EXCERPT PROVIDED
»»

And coupled to the insanity of recreating an entirely new trip that didn't include fascinatingly mysterious spiritual workshops on Easter Island or traditional island wedding ceremonies on an idyllic coral atoll in the Pacific, we had to deal with the massive time lag between Oz and South Africa just trying to get some semblance of recompense or commitment from our hopeless and, it would eventually transpire, devious, travel agent. We were stuck in Australia. The rest of the trip was in the bin so we'd make the most of it and just deal with the fallout when we got back to Jozi.
And thus, instead of azure oceans surrounding us 'neath swaying palms looking out across an endless horizon over little umbrella-bedecked cocktails, we found ourselves in a camper van (or RV for the more abbreviatedly inclined) in the middle of the Simpson Desert just outside Alice Springs. 
....where, it has to be mentioned, we became intimately acquainted with feral critturs whose reputation precedes them in the great red landmass - no, not wild camels - but flies, millions of the little bastards that would relentlessly pester us whenever we'd venture forth from the RV to explore some exotic location or other.
Ironically, prior to this, we'd been enormously amused, while gazing from the cabin of the Merc Vito, at a stream of tourists emerging from a tour bus, all replete with full-face fly nets like an envoy of some weird beekeeping cult...Apiarists Anonymous? Oh how we laughed at them.
An hour later while sprinting back down the dry river bed at Simpson Gap, windmilling our hands over our heads to beat off the kamikaze fly swarms, oh how we understood them...
As luck would have it, a little while later on the trip, while traversing the West McDonnell Ranges, we came upon some locals who were to introduce us to the that most wondrous of unguents, Desert Dwellers fly repellant, which, we soon found out created some kind of X-Men type mutant energy barrier around you which caused the flies to drop into an attack formation buzz toward you with malign intent then swerve away at the last moment when the Desert Dwellers force field made its presence known. To this day we still have tubs of the stuff from that trip. Although, it has to be said, the city flies are much fewer and further between thank goodness.

««

WORK ITEM
According to the travel excerpt about Australia, what is the name of the fly repellant that some locals introduced to the travelers in the West McDonnell Ranges?

GIVEN RECORDS
»»

Computed values

Formula, Space group, Functional, Remark, Result
MgAgF4, I4/mcm, DFT-HSE06, -, volume 11.8 Å³/atom
orthorhombic Ba2MgO3, No. 71, MACE-MPA-0+D3(BJ) (machine-learned potential), -, lowest optical phonon at the zone centre (negative if imaginary) -219.9 cm⁻¹
monoclinic K2HfF4BrCl, No. 8, r2SCAN+SOC, -, mean electron effective mass 3.69 m_e
rhombohedral Sc2InAl2N5, No. 160, DFT (LDA), doubtful: it includes the strain energy of another functional's geometry, formation energy -1.51 eV/atom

crystal	space group	system	method	remark	result
cubic intermetallic Au4Al	P213, cubic	r²SCAN geometry	HSE06 + Boltzmann transport with a constant mean free path	not checked against measurements	orbital MR (B ⊥ I, Bλ = 100 T nm, three-axis average) 3.8 %; orbital MR (B ⊥ I, Bλ = 1000 T nm, three-axis average) 94 %; longitudinal orbital magnetoresistance Δρ/ρ at Bℓ = 100 T nm, averaged over three axes 1.9 %; longitudinal orbital magnetoresistance Δρ/ρ at Bℓ = 1000 T nm, averaged over three axes 27 %
gas-phase dissociative ionization e⁻ + BMe(NH2) → B(NH2) + CH3⁺ + 2 e⁻	-	-	ωB97M-V//ωB97X-D3(BJ)	not checked against measurements	thermodynamic threshold (T = 0 K) 12.58 eV
Al(CH2CHCH2)(CH3)* dissociation into Al(CH2CHCH2)* and CH3* on the Al/Co-terminated CoAl(110) surface	-	-	rev-vdW-DF2	this method puts whole depositions too far uphill	energy of reaction with all species adsorbed separately 0.14 eV
an isolated pair of neutral Zr and Ru atoms	-	lowest electronic state found, relative to the separate atoms	scalar-relativistic LDA	not checked against measurements	interaction energy ΔE_int at 0.7 Å 851.4 eV; interaction energy ΔE_int at 0.8 Å 508.2 eV; interaction energy ΔE_int at 0.9 Å 297.8 eV; interaction energy ΔE_int at 1 Å 173.6 eV; interaction energy ΔE_int at 1.1 Å 100.6 eV; interaction energy ΔE_int at 1.2 Å 56.72 eV
InCl3 on bare CoSi2(111) terminated by a Si-Co-Si trilayer	-	coverage 0.91 per nm², reacted: split into InCl2 (on Co and Si) and Cl (on Co and Si), 1 In-Cl bond opened	r2SCAN+rVV10	not checked against measurements; counts from the monomer, though the vapour can be largely dimers; other products may be lower	E_ads for reactive adsorption from the gas phase (negative if exothermic) -2.90 eV
a-InGaZnO (In:Ga:Zn = 2:1:1)	-	In atom (with a share of the trapped electrons; neighbours O at 2.12, 2.12, 2.13 and 2.58 Å; nearest metal In at 2.73 Å; 4.97 Å from the defect) at interstitial H (charge -1; as a hydroxyl; nearest metals In at 2.7 Å, In at 2.8 Å, In at 2.9 Å, Ga at 2.9 Å and Ga at 2.9 Å)	r2SCAN	not checked against measurements; a learned potential made the glass; metals trap two of the electrons, and in HSE06 such forms are almost never as stable as charge +1; includes a lasting rearrangement of the glass; without the cell's charged background, about 0.2 eV higher per unit of positive charge; with the core hole its sign may differ	In 1s BE shift (initial state only) vs. mean In BE of the defect-free film 0.14 eV; In 1s binding energy shift without final-state effects, relative to the same atom in the absence of the defect -0.16 eV
Si-doped GaAs (F-43m, 6.25% of Ga sites substituted, 1.4×10²¹ cm⁻³)	-	neutral dopants arranged periodically, fixed undoped r2SCAN cell, without spin-orbit interaction	r2SCAN	the same calculation in HSE06 missed its lab check	calculated ΔE_g (undoped host, same electron density, jellium background) -0.008 eV
a C dangling bond (backed by three Si) near the interface of SiO2 on the polar faces of 4H-SiC (model 4)	-	0.8 Å into the 4H-SiC from interface 2, the C face, (000-1), of 4H-SiC against SiO2, total charge 0, reaction: C• + H2 → C-H + H	LC-ωPBE	one path at one site in one model; the same calculation in HSE06 missed its lab check	energy of the initial state with respect to the neutral dangling bond plus free H2 0.34 eV; TS energy referenced to the separated reactants, neutral dangling bond and gas-phase H2 0.98 eV; energy of the final state with respect to the neutral dangling bond plus free H2 0.23 eV; ΔE(∞), reactants and products each at infinite separation 0.04 eV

««

YOUR RESPONSE
Desert Dwellers